NVIDIA just delivered a masterclass in AI training dominance, sweeping every single benchmark in MLPerf Training v5.1 while being the only platform to compete across all seven tests. The chipmaker's new Blackwell Ultra architecture didn't just win - it obliterated previous records, training Llama 3.1 405B in just 10 minutes using breakthrough NVFP4 precision that no competitor can match.
NVIDIA just redefined what's possible in AI training performance. The company didn't just participate in MLPerf Training v5.1 - it dominated every category while competitors couldn't even show up to compete across the board. This wasn't close. NVIDIA swept all seven benchmarks covering large language models, image generation, recommender systems, computer vision, and graph neural networks, according to results published today.
What makes this sweep particularly striking is that NVIDIA was the only platform to submit results on every single test. While competitors cherry-picked their battles, NVIDIA showed up everywhere and won everything - a testament to both the versatility of their CUDA software stack and the raw power of their Blackwell architecture.
The star of the show was NVIDIA's Blackwell Ultra GPU architecture, making its MLPerf Training debut in the GB300 NVL72 rack-scale system. The performance gains were staggering. Compared to the previous-generation Hopper architecture, Blackwell Ultra delivered more than 4x the performance on Llama 3.1 405B pretraining and nearly 5x faster Llama 2 70B LoRA fine-tuning using the same number of GPUs.
But the real breakthrough came from NVIDIA's introduction of NVFP4 precision calculations - a first in MLPerf Training history.
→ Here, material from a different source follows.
Simulation summary

1. ordered LiTa₀.₅Nb₀.₅O₃ (space group R3, no. 146), under biaxial strain of +2.4% in the (0001) plane: AM05 average volume per atom 11.0 Å³/atom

While lower precision typically means sacrificing accuracy, NVIDIA's teams innovated across their entire stack to make FP4 calculations work without compromising results. The Blackwell Ultra architecture can perform these NVFP4 calculations at 3x the rate of FP8, delivering substantially greater AI compute performance.
The scale achievements were equally impressive. NVIDIA set a new Llama 3.1 405B training record of just 10 minutes using more than 5,000 Blackwell GPUs working together. This result was 2.7x faster than their best Blackwell-based submission from the previous round, achieved through both efficient scaling to twice the number of GPUs and the dramatic performance boost from NVFP4 precision.